The work demonstrates that centrosymmetric magnets can host a rich set of topological spin crystals and multi-step transformations between them, addressing the key question of realizing and controlling diverse magnetic quasi-particles without DM interaction. The combined diffraction and transport analyses connect nontrivial topology (nonzero Nsk) to measurable Hall responses (topological Hall effect), validating the identification of skyrmion phases. Theoretical modeling shows that the competition of itinerant-electron-mediated RKKY interactions at inequivalent nesting-related wave vectors QA and QB suffices to stabilize elliptic skyrmions, meron/anti-meron pairs, and circular skyrmions, explaining the observed domain behavior, multi-Q character, and field-evolution of wave numbers. This mechanism contrasts with DM-driven skyrmions and differs from earlier models requiring substantial four-spin terms, offering a general route to engineer nanometric topological textures via Fermi-surface tuning. These findings are significant for spintronics: the coexistence and field-tunable interconversion among particle-like textures with distinct Nsk suggests multi-valued memory or logic functionality. The extremely small lattice constant implies very high information density and potentially large emergent-field-driven responses. The observed hysteresis indicates sizable energy barriers between topological states, beneficial for metastability and device operation. The comparative theoretical analysis with GdRu₂Si₂ highlights how adding QB interactions transforms a single skyrmion phase into multiple distinct topological phases, guiding materials design.

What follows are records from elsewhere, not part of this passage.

Crystal & Symmetry & System & Functional & Remark & Substitution energy [eV] \\
\hline
Al$_{5}$NiTi & P4/mmm, No. 123 & Zn replacing Ni, 1 in 4 & HSE06 & doubtful & 2.9 \\
In2Si2O7 & C2/m & Li substituting for In, 1 in 6 & PBEsol & - & 3.8 \\
L10 RhV & - & Hf replacing vanadium, 1 in 16 & r2SCAN & doubtful: it includes the strain energy of another functional's geometry & -0.8 \\
ordered Ta$_{0.25}$Nb$_{0.75}$As$_{0.5}$P$_{0.5}$ & C2, No. 5 & Pb replacing As (site 2 of 2), 1 in 8 & HSE06 & doubtful: it includes the strain energy of another functional's geometry & 3.8 \\
PtK$_{2}$ & Fm$\bar{3}$m, No. 225 & Cs replacing K, 1 in 16 & PBEsol & - & -0.2 \\
Cu$_{2}$CaO$_{3}$ & Pmmn, No. 59 & Sc replacing Ca, 1 in 8 & r2SCAN & doubtful & -1.9 \\
Te & Pm-3m & Sb substituting for Te, 1 in 64 & r2SCAN+rVV10 & doubtful & -0.1 \\
Y8AuGe5 & I-4 & As substituting for Ge (site 1 of 2), 1 in 10 & PBEsol & - & -1.2 \\
TlKS$_{3}$ & Cc, No. 9 & N replacing S (next to 2 S), 1 in 18 & LDA & doubtful: it includes the strain energy of another functional's geometry & 1.9 \\
ordered Hf$_{0.5}$Zr$_{0.5}$SnS$_{4}$ & C2/m, No. 12 & Br replacing S (next to 1 Hf, 1 Sn and 1 Zr), 1 in 32 & r2SCAN & - & -0.7 \\
Ni$_{3}$Mg$_{2}$O$_{8}$ & C2/m, No. 12 & Cl replacing O (next to 1 Mg and 2 Ni), 1 in 16 & PBEsol & doubtful & 1.2 \\
Pt$_{2}$CoW & I4/mmm, No. 139 & Zr replacing W, 1 in 9 & r2SCAN & - & -2.9 \\
SnHfS$_{2}$Te$_{2}$ & Imma, No. 74 & Bi replacing Te, 1 in 8 & PET-OMAD-S (machine-learned potential) & - & 0.7 \\
CeSi$_{2}$ & I4$_{1}$/amd, No. 141 & Al replacing Si, 1 in 20 & MS-B86bl & doubtful: it includes the strain energy of another functional's geometry & 0.1 \\
Hf2TiTaN & P4/mmm & Zr substituting for Hf, 1 in 12 & PBEsol & - & 0.0 \\
ZrLaN$_{2}$ & R$\bar{3}$m, No. 166 & Pb replacing Zr, 1 in 7 & r2SCAN+SOC & - & 6.2 \\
{"formula": "PbC2O4", "sg": "C2/c", "case": "under biaxial strain of +0.8% in the (010) plane", "xc": "hybrid DFT (HSE06)", "theoretical minimum direct band gap [eV]": 4.312}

compound; symmetry; system; observed; functional; remark; average volume per atom [Å³/atom]
SnGeSTe; R3m, no. 160; -1.2% (0001) biaxial strain; -; PBEsol; -; 24.8
GeZrO3; Pm-3m; -; -; PBEsol; -; 13.7
defect chalcopyrite CdAl2Te4; -; -; -; CHGNet 0.3.0 (machine-learned potential); -; 34.5
TaNbCo6; P4/mmm, no. 123; -; -; PBEsol; -; 11.5
Nb2AsP; Cm; -3% uniaxial strain along [100]; -; PBEsol; -; 16.1
Cu6SeTe5; P3m1; at 1.5 GPa; -; MACE-MPA-0 (machine-learned potential); -; 23.5
In2GaAsSb2; Imm2, no. 44; +1.2% (010) biaxial strain; -; r2SCAN; -; 31.3
HfZrTi2O8; C2/m, no. 12; -; -; CHGNet 0.3.0 (machine-learned potential); -; 11.8
Mn6FeNi; Pm-3; -; -; r2SCAN; doubtful; 10.4
InGa2SbAs2; P3m1, no. 156; -; -; PET-OMAD-S (machine-learned potential); -; 26.5
BaSrTi2O6; P4mm, no. 99; -; -; CHGNet 0.3.0 (machine-learned potential); -; 12.9
cubic SrTiO3; -; -4.5% (111) biaxial strain; unstrained SrTiO3 (Pm-3m): volume 11.91 Å³/atom (diffraction); r2SCAN; -; 11.2
HfZrN2; P3m1, no. 156; -; -; revPBE; -; 12.1
KNiS6I; P312, no. 149; -; -; PBEsol; -; 25.7
VTa2CN2; P3m1, no. 156; -; -; PBEsol; -; 10.2
Hf2Ru2AsP; P-6, no. 174; -2% (0001) biaxial strain; -; LDA; -; 14.7
HfSnGe4Si2O16; Cm, no. 8; -2% (100) biaxial strain; -; PET-OMAD-S (machine-learned potential); -; 9.5
HfZr2Nb2C2N3; Imm2, no. 44; -; -; PBEsol; -; 11.5
NbP; Fm-3m, no. 225; -; -; LDA; doubtful: the pseudopotential, basis or grid may have caused an error; 15.8
Cs6Ni2O5; C2/m, no. 12; -; -; PBE+U; -; 26.1
Ge7C; P-43m, no. 215; -; -; PET-MAD-S 1.6 (machine-learned potential); -; 19.7
Fe7Pd; Im-3m, no. 229; -; -; EAM (force field); -; 12.0
Ta2O5; Pmmn, no. 59; uniaxial [010] strain of -0.75%; unstrained Ta2O5 (Pmmm): volume 12.73 Å³/atom (diffraction); PBE; -; 14.1
ferroelectric LiTaO3; R3c, no. 161; -; volume 10.57 Å³/atom (293 K, diffraction); CHGNet 0.3.0 (machine-learned potential); -; 10.9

Within r2SCAN+rVV10, substitutional Ru on the S site (Ru(S)) (site 2 of 3) in HfS3 (P2_1/m) (doped with 16.7% ruthenium) (remark: doubtful: the moment doesn't fit the electron count, so bands are partly filled on this k-mesh) is found to have a M_tot per cell of 1.2 μ_B and a maximum spin magnetic moment on a single atom of 0.863 μ_B.
Within r2SCAN meta-GGA, substitutional Ga on the Ge site (Ga(Ge)) in pyrochlore In2Ge2O7 (on 1 of 8 sublattice sites) is found to have a M_tot per cell of 1 μ_B and a maximum spin magnetic moment on a single atom of 0.075 μ_B.
Substitutional Ce on the Lu site (Ce(Lu)) (site 2 of 2) in X1-Lu2SiO5 (on 1 of 8 sublattice sites) was studied in r2SCAN meta-GGA, where its M_tot per cell equals 1 μ_B and its maximum spin magnetic moment on a single atom equals 0.923 μ_B.
N substituting for S in KGdS2 (R-3m) (12.5% N) was studied in PBEsol+U, where its M_tot per cell equals 27 μ_B and its maximum spin magnetic moment on a single atom equals 6.868 μ_B.
Within HISS, a neutral vanadium monovacancy (v(V)) (next to 6 S) in ordered WVS3.5Se0.5 (P3m1) (36 atoms/cell) (remark: doubtful) is found to have a M_tot per cell of 3.449 μ_B.
Within DFT (PBEsol), substitutional Mo on the Tc site (Mo(Tc)) in LiCa2TcH6 (Fm-3m) (on 1 of 4 sublattice sites) is found to have a M_tot per cell of 1 μ_B and a maximum spin magnetic moment on a single atom of 0.370 μ_B.
Within r2SCAN+rVV10, a neutral B vacancy (site 1 of 3) in Al2B5N7 (Cm) (42-atom cell) is found to have a M_tot per cell of 2.999 μ_B and a maximum spin magnetic moment on a single atom of 0.693 μ_B.
Substitutional vanadium on the Cd site in CdCN2 (R-3m) (doped with 25% vanadium) was studied in r2SCAN+SOC, where its M_tot per cell equals 2.999 μ_B, its maximum spin magnetic moment on a single atom equals 2.608 μ_B and its maximum absolute local orbital moment equals 0.029 μ_B.
Within TASK, a neutral As monovacancy (V(As)) in CsRb2Au3As2 (R-3m) (32 atoms/cell) (remark: doubtful) is found to have a M_tot per cell of 0.998 μ_B.
Ta substituting for Ti (15-fold site) in Ti2Nb4Co7 (R3m) (1 in 8) was studied in DFT (PBEsol) (remark: doubtful: two programs disagree under PBEsol), where its M_tot per cell equals 6.118 μ_B.
Substitutional S on the P site (S(P)) (site 2 of 5) in In6AlP5Sb2 (R3m) (doped with 20% sulfur) was studied in DFT (PBEsol) (remark: doubtful), where its M_tot per cell equals 0.102 μ_B and its maximum spin magnetic moment on a single atom equals 0.034 μ_B.
Within r2SCAN+D3(BJ), substitutional vanadium on the In site in chalcopyrite CuInS2 (on 1 of 8 sublattice sites) is found to have a M_tot per cell of 2 μ_B and a maximum spin magnetic moment on a single atom of 1.811 μ_B.
Within r2SCAN meta-GGA, a neutral N monovacancy (V(N)) (site 3 of 3) in Ga5AlN5As (P3) (36 atoms/cell) is found to have a M_tot per cell of 1 μ_B and a maximum spin magnetic moment on a single atom of 0.133 μ_B.
Within DFT (PBEsol), a neutral F interstitial in RbClF (I4/mmm) (30-atom cell) is found to have a M_tot per cell of 1 μ_B and a maximum spin magnetic moment on a single atom of 0.357 μ_B.
Within LDA+U, substitutional Ta on the Cu site (Ta(Cu)) in ilmenite-type CuVO3 (R-3) (on 1 of 8 sublattice sites) is found to have a M_tot per cell of 4 μ_B and a maximum spin magnetic moment on a single atom of 0.983 μ_B.
Substitutional Sb on the Se site (Sb(Se)) (site 4 of 4) in LaSe2 (Pma2) (on 1 of 16 sublattice sites) was studied in HSE06 hybrid DFT (remark: doubtful), where its M_tot per cell equals 0.000 μ_B and its maximum spin magnetic moment on a single atom equals 0.000 μ_B.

This study uncovers multi-step topological transitions in GdRu₂Ge₂ between elliptic skyrmion, meron/anti-meron pair, and circular skyrmion crystal phases, all within a centrosymmetric lattice. Resonant X-ray and neutron scattering establish the multi-Q nature and symmetry evolution across phases, while Hall transport reveals topological Hall signatures specifically in the skyrmion phases. A minimal theoretical model with competing RKKY interactions at QA and QB quantitatively reproduces the phase sequence and scattering, showing that four-spin interactions are not essential. The textures are nanometric (~2.7 nm), far smaller than typical DM-based systems, positioning centrosymmetric rare-earth intermetallics as platforms for dense, tunable topological spin crystals. Future work should aim to: (1) discover and engineer materials with tailored χ(Q) landscapes to realize broader families of topological textures (including higher-order skyrmions with |Nsk| ≥ 2); (2) directly image these nanometric textures in real space and monitor field-driven transformations; (3) raise the ordering temperatures via compositional/design strategies (e.g., higher magnetic ion density or 3d–4f hybrids); and (4) explore and harness associated topological transport and optical responses for multi-level memory/logic devices.

- Real-space imaging at the ~2.7 nm period is challenging; LTEM resolution is near its limit and was not conclusive here. Spin textures were reconstructed from reciprocal-space data using phase choices minimizing |m(r)| variation, introducing model dependence (though cross-validated by theory). - High-energy neutron scattering used to mitigate Gd absorption limited Q-resolution, merging close satellites (q1, q2) into broader peaks; RXS provided more reliable q-values. - Slight discrepancies in critical fields between samples arise from shape anisotropy/demagnetizing effects due to different specimen geometries. - The Hall response outside skyrmion phases (e.g., at transitions from Phase V) may involve additional mechanisms (e.g., chiral Hall effect or scattering processes), not fully resolved here. - Phase V exhibits vortex-like textures with local fractional topology but is not a genuine meron lattice due to uniform out-of-plane magnetization, complicating topological quantification.